WHAT THE TASK ASKS: Using the text below on shocked quartzite cobbles in Northern Spain, please explain in one to three sentences what, according to the 2001(a) paper, is the only explanation for the interpretation that the deposits' texture comes from overburden pressure dissolution and tectonics.

EXTRACTED TEXT:
Impact-induced surface hardening of polished quartzite cobbles, Triassic Buntsandstein conglomerates, Northern Spain

by Kord Ernstson & Ferran Claudin (2012)

Shocked quartzite cobbles making up widely spread Triassic Buntsandstein conglomerates in Northern Spain have been reported (Ernstson et al. 1999, 2001) to be related to the Mid-Tertiary large Azuara multiple impact event with the formation of the Azuara impact structure and the Rubielos de la Cérida elongated impact basin (Hradil et al. 2001, Ernstson et al. 2001, 2002, Schüssler et al. 2002, Claudin & Ernstson 2003, Ernstson et al. 2003). The quartzite cobbles (and boulders) are peculiarly and intensively pockmarked and cratered (Figs. 1, 2) and show in general a closely spaced subparallel fracturing (Fig. 3). The cobbles’ characteristics become especially evident when they are found scattered in the field as a result of the conglomerate weathering (Fig. 4).

shocked and polished quartzite cobbles from Molina de Aragón

Fig. 1. Typically pockmarked, cratered and polished (the large boulder) quartzite cobbles and boulders from the Triassic Buntsandstein conglomerates.

shocked pockmarked quartzite cobble

Fig. 2. A cratered quartzite cobble. Note the concussion marks with radially diverging fractures.

shocked conglomerate subparallel fracturing

Fig. 3. Closely spaced subparallel fracturing of the quartzite cobble conglomerate.

These Buntsandstein deposits are well known to geologists, they are presented in all geologic excursions to that region, and the origin of their peculiar texture from overburden pressure dissolution and tectonics has been taken for granted since decades. In their 2001(a) paper Ernstson et al. have shown that this interpretation is by no means supported by observation and can only be explained by the fact that nobody has ever studied these deformed cobbles but rudimentarily.

SUPPLIED INFORMATION:
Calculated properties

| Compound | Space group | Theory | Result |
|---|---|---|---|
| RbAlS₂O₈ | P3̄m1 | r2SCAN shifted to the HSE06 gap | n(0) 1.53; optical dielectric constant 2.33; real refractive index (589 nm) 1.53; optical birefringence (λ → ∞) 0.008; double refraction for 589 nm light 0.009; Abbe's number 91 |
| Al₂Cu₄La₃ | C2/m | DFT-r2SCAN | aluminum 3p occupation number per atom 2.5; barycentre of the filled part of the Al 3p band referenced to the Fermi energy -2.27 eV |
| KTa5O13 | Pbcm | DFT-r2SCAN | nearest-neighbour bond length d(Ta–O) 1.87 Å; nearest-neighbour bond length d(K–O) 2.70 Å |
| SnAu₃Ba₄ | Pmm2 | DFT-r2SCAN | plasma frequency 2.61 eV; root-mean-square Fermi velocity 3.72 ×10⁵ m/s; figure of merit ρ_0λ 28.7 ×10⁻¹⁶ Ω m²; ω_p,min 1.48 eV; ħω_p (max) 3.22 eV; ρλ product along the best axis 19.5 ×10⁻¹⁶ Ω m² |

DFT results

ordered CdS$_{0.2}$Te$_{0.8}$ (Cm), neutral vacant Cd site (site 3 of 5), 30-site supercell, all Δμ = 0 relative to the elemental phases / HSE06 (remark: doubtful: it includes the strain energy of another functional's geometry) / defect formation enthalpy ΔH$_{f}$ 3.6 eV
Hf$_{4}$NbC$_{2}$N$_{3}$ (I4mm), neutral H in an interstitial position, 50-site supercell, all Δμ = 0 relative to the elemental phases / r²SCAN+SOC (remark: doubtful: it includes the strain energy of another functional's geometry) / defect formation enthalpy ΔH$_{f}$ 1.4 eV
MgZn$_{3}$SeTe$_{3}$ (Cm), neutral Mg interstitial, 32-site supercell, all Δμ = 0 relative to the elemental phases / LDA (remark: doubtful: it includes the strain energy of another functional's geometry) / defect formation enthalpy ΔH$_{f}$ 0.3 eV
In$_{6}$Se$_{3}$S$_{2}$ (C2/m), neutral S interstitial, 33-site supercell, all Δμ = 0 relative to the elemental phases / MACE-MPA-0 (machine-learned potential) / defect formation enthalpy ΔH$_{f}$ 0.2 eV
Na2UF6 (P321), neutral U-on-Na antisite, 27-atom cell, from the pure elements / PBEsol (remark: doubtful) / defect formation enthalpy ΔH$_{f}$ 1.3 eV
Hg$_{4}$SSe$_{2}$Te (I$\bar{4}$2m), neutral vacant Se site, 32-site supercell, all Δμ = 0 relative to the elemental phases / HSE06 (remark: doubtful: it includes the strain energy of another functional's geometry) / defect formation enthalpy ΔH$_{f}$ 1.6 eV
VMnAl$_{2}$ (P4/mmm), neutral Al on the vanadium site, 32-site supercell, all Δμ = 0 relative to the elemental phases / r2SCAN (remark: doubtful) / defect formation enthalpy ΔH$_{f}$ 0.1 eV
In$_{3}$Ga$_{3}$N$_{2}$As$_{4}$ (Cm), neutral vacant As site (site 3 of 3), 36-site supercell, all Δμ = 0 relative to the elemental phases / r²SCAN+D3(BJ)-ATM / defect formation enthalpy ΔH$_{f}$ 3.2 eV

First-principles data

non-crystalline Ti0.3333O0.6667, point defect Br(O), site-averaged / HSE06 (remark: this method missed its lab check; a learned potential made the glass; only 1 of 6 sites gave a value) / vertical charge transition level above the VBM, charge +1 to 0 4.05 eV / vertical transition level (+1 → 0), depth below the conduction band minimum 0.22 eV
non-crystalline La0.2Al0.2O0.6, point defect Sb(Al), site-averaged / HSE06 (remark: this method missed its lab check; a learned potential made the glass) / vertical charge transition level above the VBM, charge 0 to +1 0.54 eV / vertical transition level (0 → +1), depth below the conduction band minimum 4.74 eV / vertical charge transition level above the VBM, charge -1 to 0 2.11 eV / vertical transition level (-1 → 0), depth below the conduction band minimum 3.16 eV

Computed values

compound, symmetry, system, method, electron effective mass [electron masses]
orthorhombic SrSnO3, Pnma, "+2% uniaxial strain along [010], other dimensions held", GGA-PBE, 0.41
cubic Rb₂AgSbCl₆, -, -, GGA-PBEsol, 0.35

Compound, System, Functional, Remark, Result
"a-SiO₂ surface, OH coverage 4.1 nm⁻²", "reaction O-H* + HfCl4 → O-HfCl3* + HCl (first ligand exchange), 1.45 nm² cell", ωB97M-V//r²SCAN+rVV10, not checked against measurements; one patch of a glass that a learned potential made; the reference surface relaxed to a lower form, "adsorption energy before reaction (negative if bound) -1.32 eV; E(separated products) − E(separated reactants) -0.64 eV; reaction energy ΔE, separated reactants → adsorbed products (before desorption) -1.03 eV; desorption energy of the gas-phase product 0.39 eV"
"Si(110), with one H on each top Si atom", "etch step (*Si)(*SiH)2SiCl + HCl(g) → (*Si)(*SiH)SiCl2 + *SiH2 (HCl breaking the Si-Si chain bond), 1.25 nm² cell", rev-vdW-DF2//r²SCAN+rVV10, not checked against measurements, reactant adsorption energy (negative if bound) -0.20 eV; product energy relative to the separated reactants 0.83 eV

TASK SOLUTION: The interpretation is by no means supported by observation. According to the paper, it can only be explained by the fact that nobody has ever studied the deformed cobbles more than rudimentarily.